PROBLEM REQUIREMENTS:
Every line below from the one containing "Y4Hf3O12 (P-1) by" through the one containing "lower | 0.99 |" must be transcribed exactly. Omit all lines outside that stretch.

START EXTRACTED RECORDS

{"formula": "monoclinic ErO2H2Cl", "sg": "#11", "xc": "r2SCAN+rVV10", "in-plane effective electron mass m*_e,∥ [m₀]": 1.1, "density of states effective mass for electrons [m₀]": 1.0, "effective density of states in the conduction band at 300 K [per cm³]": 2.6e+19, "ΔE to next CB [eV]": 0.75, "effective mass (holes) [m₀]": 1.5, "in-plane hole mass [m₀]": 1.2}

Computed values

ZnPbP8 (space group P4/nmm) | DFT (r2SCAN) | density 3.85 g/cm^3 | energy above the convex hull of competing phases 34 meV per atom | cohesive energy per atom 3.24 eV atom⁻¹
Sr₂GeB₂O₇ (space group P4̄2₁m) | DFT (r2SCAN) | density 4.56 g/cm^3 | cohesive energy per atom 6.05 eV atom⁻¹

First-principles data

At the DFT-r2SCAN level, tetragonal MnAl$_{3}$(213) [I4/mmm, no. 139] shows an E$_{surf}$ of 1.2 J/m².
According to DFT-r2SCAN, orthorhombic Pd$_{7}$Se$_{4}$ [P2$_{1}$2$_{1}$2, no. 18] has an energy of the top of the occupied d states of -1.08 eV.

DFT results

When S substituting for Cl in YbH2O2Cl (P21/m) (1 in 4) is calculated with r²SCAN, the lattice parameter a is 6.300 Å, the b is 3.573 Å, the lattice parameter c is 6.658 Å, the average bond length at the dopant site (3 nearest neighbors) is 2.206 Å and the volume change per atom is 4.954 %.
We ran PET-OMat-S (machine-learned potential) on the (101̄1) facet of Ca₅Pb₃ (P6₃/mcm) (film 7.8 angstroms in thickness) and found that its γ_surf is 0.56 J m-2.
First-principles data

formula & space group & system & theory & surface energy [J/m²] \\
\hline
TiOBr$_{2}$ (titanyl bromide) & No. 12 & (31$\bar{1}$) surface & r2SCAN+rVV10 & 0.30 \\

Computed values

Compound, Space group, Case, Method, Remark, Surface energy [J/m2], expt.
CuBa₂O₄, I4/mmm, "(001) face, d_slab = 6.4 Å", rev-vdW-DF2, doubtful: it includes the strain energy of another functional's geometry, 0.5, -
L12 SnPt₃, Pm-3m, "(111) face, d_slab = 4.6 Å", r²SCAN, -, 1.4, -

END EXTRACTED RECORDS
START EXTRACTED RECORDS

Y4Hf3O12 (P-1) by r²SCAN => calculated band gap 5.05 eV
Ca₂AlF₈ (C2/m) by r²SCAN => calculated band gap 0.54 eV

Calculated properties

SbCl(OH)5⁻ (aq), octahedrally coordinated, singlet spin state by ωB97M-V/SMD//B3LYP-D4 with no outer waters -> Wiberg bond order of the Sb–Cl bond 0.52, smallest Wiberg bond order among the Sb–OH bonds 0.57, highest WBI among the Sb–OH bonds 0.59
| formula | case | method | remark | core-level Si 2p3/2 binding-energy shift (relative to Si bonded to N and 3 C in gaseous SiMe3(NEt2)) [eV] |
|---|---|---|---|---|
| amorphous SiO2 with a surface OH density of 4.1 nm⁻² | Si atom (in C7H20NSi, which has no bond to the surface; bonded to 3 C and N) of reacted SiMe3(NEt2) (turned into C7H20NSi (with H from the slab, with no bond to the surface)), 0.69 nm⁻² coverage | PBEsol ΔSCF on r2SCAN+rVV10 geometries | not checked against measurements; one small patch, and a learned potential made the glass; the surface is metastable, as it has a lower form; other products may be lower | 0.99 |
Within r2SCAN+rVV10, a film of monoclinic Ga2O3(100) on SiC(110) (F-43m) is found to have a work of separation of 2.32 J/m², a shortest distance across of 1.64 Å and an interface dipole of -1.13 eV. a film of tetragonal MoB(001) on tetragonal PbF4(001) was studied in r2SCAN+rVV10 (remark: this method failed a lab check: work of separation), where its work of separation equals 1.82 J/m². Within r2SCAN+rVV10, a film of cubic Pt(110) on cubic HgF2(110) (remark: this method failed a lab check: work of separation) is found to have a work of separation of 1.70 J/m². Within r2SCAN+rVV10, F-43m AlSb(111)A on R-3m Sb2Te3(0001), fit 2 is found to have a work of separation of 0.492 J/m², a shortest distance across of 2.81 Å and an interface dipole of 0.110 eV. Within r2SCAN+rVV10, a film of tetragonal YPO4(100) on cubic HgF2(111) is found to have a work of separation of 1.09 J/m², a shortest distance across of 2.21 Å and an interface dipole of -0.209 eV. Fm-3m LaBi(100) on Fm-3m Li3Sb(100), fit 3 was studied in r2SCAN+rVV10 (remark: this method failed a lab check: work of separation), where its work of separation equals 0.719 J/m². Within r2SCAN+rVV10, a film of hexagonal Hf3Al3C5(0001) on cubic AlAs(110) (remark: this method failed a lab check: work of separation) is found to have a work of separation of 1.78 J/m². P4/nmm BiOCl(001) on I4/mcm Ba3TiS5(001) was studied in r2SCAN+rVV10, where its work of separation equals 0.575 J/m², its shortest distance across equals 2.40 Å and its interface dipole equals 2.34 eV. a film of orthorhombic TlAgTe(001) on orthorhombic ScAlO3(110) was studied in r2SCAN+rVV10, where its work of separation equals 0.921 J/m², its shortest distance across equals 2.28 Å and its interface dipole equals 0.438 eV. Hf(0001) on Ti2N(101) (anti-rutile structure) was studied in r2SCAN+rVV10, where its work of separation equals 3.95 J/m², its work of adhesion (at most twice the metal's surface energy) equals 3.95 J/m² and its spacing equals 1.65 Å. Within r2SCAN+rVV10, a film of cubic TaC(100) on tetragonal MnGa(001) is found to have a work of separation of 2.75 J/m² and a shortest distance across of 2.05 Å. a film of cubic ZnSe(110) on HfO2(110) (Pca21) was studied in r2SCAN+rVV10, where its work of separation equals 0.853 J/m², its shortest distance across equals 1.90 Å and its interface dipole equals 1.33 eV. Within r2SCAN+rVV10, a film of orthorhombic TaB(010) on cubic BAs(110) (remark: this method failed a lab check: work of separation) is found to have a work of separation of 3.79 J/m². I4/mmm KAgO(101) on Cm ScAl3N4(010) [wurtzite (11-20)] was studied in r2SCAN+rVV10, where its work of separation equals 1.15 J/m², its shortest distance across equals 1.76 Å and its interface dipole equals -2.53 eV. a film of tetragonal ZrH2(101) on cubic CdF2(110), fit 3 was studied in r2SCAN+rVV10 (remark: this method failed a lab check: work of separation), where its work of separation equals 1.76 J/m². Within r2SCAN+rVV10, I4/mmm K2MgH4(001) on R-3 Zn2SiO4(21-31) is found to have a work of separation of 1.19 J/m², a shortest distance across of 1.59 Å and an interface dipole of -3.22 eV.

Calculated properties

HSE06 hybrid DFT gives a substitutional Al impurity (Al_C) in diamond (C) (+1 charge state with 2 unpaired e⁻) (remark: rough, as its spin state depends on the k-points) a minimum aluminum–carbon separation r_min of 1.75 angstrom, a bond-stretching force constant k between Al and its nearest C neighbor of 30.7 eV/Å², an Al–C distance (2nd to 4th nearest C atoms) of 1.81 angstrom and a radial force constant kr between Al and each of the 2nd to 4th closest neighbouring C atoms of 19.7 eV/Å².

END EXTRACTED RECORDS
START EXTRACTED RECORDS

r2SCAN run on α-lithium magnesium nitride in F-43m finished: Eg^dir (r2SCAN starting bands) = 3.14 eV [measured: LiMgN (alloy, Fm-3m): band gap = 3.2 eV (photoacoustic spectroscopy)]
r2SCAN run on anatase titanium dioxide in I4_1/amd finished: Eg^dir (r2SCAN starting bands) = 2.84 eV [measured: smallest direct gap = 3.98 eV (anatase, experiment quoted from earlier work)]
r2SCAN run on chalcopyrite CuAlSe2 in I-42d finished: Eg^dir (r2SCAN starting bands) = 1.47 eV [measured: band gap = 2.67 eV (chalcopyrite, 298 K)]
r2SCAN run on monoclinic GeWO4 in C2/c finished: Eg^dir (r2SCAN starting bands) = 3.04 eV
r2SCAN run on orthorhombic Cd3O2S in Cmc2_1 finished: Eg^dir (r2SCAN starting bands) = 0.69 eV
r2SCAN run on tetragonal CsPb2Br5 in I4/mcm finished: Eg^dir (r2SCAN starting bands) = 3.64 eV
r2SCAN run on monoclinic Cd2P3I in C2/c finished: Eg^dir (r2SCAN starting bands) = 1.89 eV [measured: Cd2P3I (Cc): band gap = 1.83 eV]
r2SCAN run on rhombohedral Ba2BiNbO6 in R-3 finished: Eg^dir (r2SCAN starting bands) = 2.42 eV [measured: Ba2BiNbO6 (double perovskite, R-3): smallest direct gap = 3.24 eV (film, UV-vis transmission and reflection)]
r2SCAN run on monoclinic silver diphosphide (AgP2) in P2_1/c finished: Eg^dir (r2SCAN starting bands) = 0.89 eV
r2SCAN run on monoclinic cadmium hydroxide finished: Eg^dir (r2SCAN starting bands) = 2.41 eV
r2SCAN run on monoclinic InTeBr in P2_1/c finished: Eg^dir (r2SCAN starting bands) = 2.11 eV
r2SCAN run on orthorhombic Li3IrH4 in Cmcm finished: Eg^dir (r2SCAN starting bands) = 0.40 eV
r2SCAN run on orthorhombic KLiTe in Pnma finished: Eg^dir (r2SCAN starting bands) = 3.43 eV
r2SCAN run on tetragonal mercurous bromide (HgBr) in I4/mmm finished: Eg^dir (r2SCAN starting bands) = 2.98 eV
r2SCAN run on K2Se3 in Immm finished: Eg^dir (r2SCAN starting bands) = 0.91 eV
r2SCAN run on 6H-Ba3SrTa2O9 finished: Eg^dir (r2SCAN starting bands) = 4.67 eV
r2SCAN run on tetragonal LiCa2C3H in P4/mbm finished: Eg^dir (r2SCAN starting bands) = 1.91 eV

END EXTRACTED RECORDS

ANSWER BELOW:
Y4Hf3O12 (P-1) by r²SCAN => calculated band gap 5.05 eV
Ca₂AlF₈ (C2/m) by r²SCAN => calculated band gap 0.54 eV

Calculated properties

SbCl(OH)5⁻ (aq), octahedrally coordinated, singlet spin state by ωB97M-V/SMD//B3LYP-D4 with no outer waters -> Wiberg bond order of the Sb–Cl bond 0.52, smallest Wiberg bond order among the Sb–OH bonds 0.57, highest WBI among the Sb–OH bonds 0.59
| formula | case | method | remark | core-level Si 2p3/2 binding-energy shift (relative to Si bonded to N and 3 C in gaseous SiMe3(NEt2)) [eV] |
|---|---|---|---|---|
| amorphous SiO2 with a surface OH density of 4.1 nm⁻² | Si atom (in C7H20NSi, which has no bond to the surface; bonded to 3 C and N) of reacted SiMe3(NEt2) (turned into C7H20NSi (with H from the slab, with no bond to the surface)), 0.69 nm⁻² coverage | PBEsol ΔSCF on r2SCAN+rVV10 geometries | not checked against measurements; one small patch, and a learned potential made the glass; the surface is metastable, as it has a lower form; other products may be lower | 0.99 |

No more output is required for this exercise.